I grieve for Common Sense. I fear it faces extinction.
Perhaps it is an age thing. I told my 20-year-old son the other day that I might be going through some middle-age ‘stuff’.
“Mom, do you really think you are going to live to 120?” he asked.
Cute.
The math is all wrong. I still have a few years yet till I hit 60.
But for a young man to say such a thing to his mother shows a certain lack of tact and, yes, common sense.
It is not surprising. My son has refused to wear winter boots since he was 15 and gloves are something he uses to pad his backpack. He passes through each Manitoba winter bareheaded and mittenless.

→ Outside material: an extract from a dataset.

Surrogate-model predictions for materials that may not exist (not first-principles results):

Al(110)/SnS monolayer contact / ML-r2SCAN+rVV10 / unrelaxed work of separation: 0.94 J/m²
Fe(110)/MoSSe monolayer (Se side down) contact / ML-r2SCAN+rVV10 / unrelaxed work of separation: 1.38 J/m²
Pb(100)/SnSe₂ monolayer contact / ML-r2SCAN+rVV10 / unrelaxed work of separation: 0.65 J/m²
VS₂/ZrS₃ monolayer contact / ML-r2SCAN+rVV10 / unrelaxed work of separation: 0.29 J/m²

Several years ago I attended a week-long course in Winnipeg. It was mid-January and temperatures plus wind chill were bottoming out near the -50 degree mark. As we arrived for class each morning, participants commiserated about cars that would not start, busses that ran late and taxis that took forever to arrive. One 60ish participant told us that he had noticed a young woman standing at a bus stop not far from his residence. She wore a dress and tights. Her jacket was open, she had no gloves and her feet were clad in ankle high fashion boots.
“I stopped and offered her a ride because she looked frozen, but she said no,” he told us.
We live in a nonsensical world. We don’t know how to dress for a Manitoba winter and we are afraid to accept the kindness of strangers.